A focus on what tertiary education delivers us all and rejection of blunt metrics are just two of the changes needed in the Tertiary Education Strategy (TES) if the sector is to transform lives.

TEU has provided further recommendations to the Minister of Education on the TES and commends the government’s overall vision for the tertiary education sector, acknowledging that the objectives and priorities contained in the TES align, for the most part, with the values and recommendations of the TEU.

However, if our tertiary education system is to be genuinely transformative, we think greater emphasis needs to be placed on ensuring that: education is free and therefore accessible by all; stronger Tiriti relationships are developed and maintained; the wellbeing of staff and students continues to be prioritised; teaching and learning occurs in safe spaces; meaningful collaboration is encouraged throughout the sector; and, crucially, adequate resourcing is provided so that the above goals can be achieved.

In providing further commentary on the TES, the TEU has called for:

• Clarity surrounding the public role of tertiary education and an explicit statement outlining the value of tertiary education both within the context of wider society and in relation to social change.

• Tertiary education must be free at all levels to all New Zealanders, irrespective of age, socio-economic background, or geographical location.

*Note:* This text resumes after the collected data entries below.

CaSc<sub>2</sub>Ni<sub>9</sub> (R-3m), (10-17) slab; ML-RPBE; Cl adsorption energy (RPBE): -2.16 eV
LiTbCu<sub>2</sub>P<sub>2</sub> (P-3m1); ML-DFT-r2SCAN; shear modulus G: 64 GPa
Sr<sub>2</sub>Zr<sub>4</sub>C<sub>3</sub>N<sub>3</sub> (Pm); ML-DFT-r2SCAN; ω<sub>p</sub>: 2.66 eV
Cu<sub>3</sub>Ga<sub>2</sub> (Ibam), (101) slab; ML-RPBE; C adsorption energy (RPBE): 3.64 eV
SeIrSn2 (I4/mmm); ML-DFT-r2SCAN; estimated energy band gap: 0.00 eV
YMoN<sub>3</sub> (Cmcm), T = 300 K; ML-DFT-r2SCAN; lattice thermal conductivity κ<sub>pure</sub> of isotopically pure material: 14.2 W/(m·K)
C<sub>7</sub>H<sub>7</sub>N<sub>5</sub> (P2<sub>1</sub>/c); ML-r²SCAN+rVV10; hole effective mass: 7.1 mₑ
SiO<sub>2</sub>(101) [P4<sub>1</sub>2<sub>1</sub>2]/orthorhombic BaZnOS(110), lattice match 2; ML-r²SCAN+rVV10 with HSE06 band edges; VBM of SiO<sub>2</sub> relative to BaZnOS: -3.34 eV
Ge<sub>2</sub>As<sub>2</sub>S<sub>7</sub> (P2<sub>1</sub>/c), substitutional F impurity at the Ge site (F<sub>Ge</sub>), in the growth limit that most favours this defect; ML-r²SCAN with HSE06 band edges (remark: further charges may be stable); defect formation energy with E<sub>F</sub> halfway between the VBM and CBM: 1.48 eV
orthorhombic Mo<sub>2</sub>C(010) contact on orthorhombic AlGaN<sub>2</sub>(010) [wurtzite (10-10)], lattice match 2; ML-r²SCAN+rVV10 with HSE06 band edges (remark: this method failed a lab check); Schottky barrier to the conduction band: 1.72 eV
Cs<sub>3</sub>Cd<sub>2</sub>Br<sub>3</sub>Cl<sub>4</sub> (Immm); ML-r²SCAN+rVV10; m<sub>e</sub>*: 0.41 mₑ
ScSn2 on GaN(10-10); ML-DFT-r2SCAN; interface energy: 0.08 J/m^2
a-Ag<sub>26</sub>Ga<sub>22</sub>Sb<sub>52</sub>; ML-r²SCAN with HSE06's shift (remark: a learned potential made the glass; this method failed a lab check); estimated Tauc gap energy E<sub>T</sub>: 0.41 eV
strontium metatantalate (P2<sub>1</sub>/c), Ta–Sr antisite pair, charge: 0; ML-DFT-r2SCAN; total energy change on exchanging the positions of two nearby atoms: 4.85 eV
amorphous Si0.6Ba0.4O1.6 on Ga2AsP; ML-r²SCAN with hybrid band edges (remark: a learned potential made the glass; this method failed a lab check); conduction band offset (Si<sub>0.6</sub>Ba<sub>0.4</sub>O<sub>1.6</sub> relative to Ga<sub>2</sub>AsP): 2.19 eV
Cr<sub>2</sub>Te<sub>2</sub>Se (R-3m); ML-HSE06+D3 (remark: without LO-TO splitting); highest optical phonon frequency at Γ: 265 cm^-1
La<sub>2</sub>SiO<sub>2</sub>N<sub>2</sub> (Pnma); ML-r²SCAN+U (remark: without LO-TO splitting); highest optical phonon frequency at Γ: 923 cm^-1
Ti(0001) on BP(110) (zinc blende structure); ML-r²SCAN+rVV10 with HSE06 band edges; Schottky barrier to the conduction band: 1.24 eV
La14Y7Pd2Se21S (Pmm2); ML-r²SCAN+rVV10; estimated energy band gap: 0.00 eV
CdSn2Cl6 (P6322); ML-r²SCAN+rVV10; ΔH<sub>f</sub>: -1.25 eV per atom
K<sub>4</sub>Sc<sub>3</sub>BiTe<sub>8</sub> (R-3m), neutral missing Te atom (V<sub>Te</sub>), Te-rich growth conditions; ML-r²SCAN+rVV10; formation energy: 2.90 eV
Cr<sub>2</sub>Se<sub>2</sub>S (P2<sub>1</sub>/m), (001) slab, from the bulk band edges; ML-DFT-r2SCAN; ionization potential (IP): 5.77 eV
Na<sub>2</sub>CaSi<sub>6</sub>Se<sub>8</sub> (P1); ML-DFT-r2SCAN; ΔH<sub>f</sub>: -0.71 eV per atom
In3NTe3 (Pmn21), (102) surface; ML-DFT-r2SCAN; ionization potential (IP): 5.44 eV
amorphous Si79Ir21 oxide; ML-r²SCAN+rVV10 (remark: a learned potential made the glass); E<sub>form</sub>: -2.69 eV per atom
largely disordered Ca3Ru on amorphous HfO2; ML-DFT-r2SCAN (remark: a learned potential made the glass; this method failed a lab check); effective work function (EWF): 3.31 eV
rhombohedral RbTbSe<sub>2</sub>(10-11)/tetragonal SeO<sub>2</sub>(100); ML-r²SCAN+rVV10 with HSE06 band edges (remark: 4f levels left out); VBM of RbTbSe<sub>2</sub> relative to SeO<sub>2</sub>: 2.91 eV
W3Cd on amorphous ZrO2; ML-DFT-r2SCAN (remark: a learned potential made the glass; this method failed a lab check); effective work function (EWF): 3.98 eV
La<sub>4</sub>Zn<sub>12</sub>FeTc (P1); ML-DFT-PBEsol; shear modulus G: 26.3 GPa
CdAl<sub>4</sub>Sb<sub>4</sub>S (R3m), (11-20) slab, from the bulk band edges; ML-DFT-HSE06; ionization potential (IP): 5.16 eV
C16H38I2N4O2 (P-1); ML-r²SCANh; static dielectric constant: 4.22
C24H40CrN2O4 (P1); ML-r²SCAN+rVV10; m<sub>e</sub>*: 22.2 mₑ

• More can be done to: build stronger Tiriti relationships; empower and ensure the wellbeing of staff and students through the provision of quality pastoral care; and, to make sure our education institutions are safe spaces conducive to teaching and learning and free of all forms of discrimination.

• Evaluation strategies based on blunt metrics should be replaced by a focus on reviewing the extent to which long-term learning outcomes are being achieved across the sector.

• The amount of funding available for the tertiary education sector should be increased to 2.7% of GDP per annum by 2021.

• The TES should include an explicit statement pertaining to tertiary education as a public good in relation to environmental sustainability and the current climate crisis.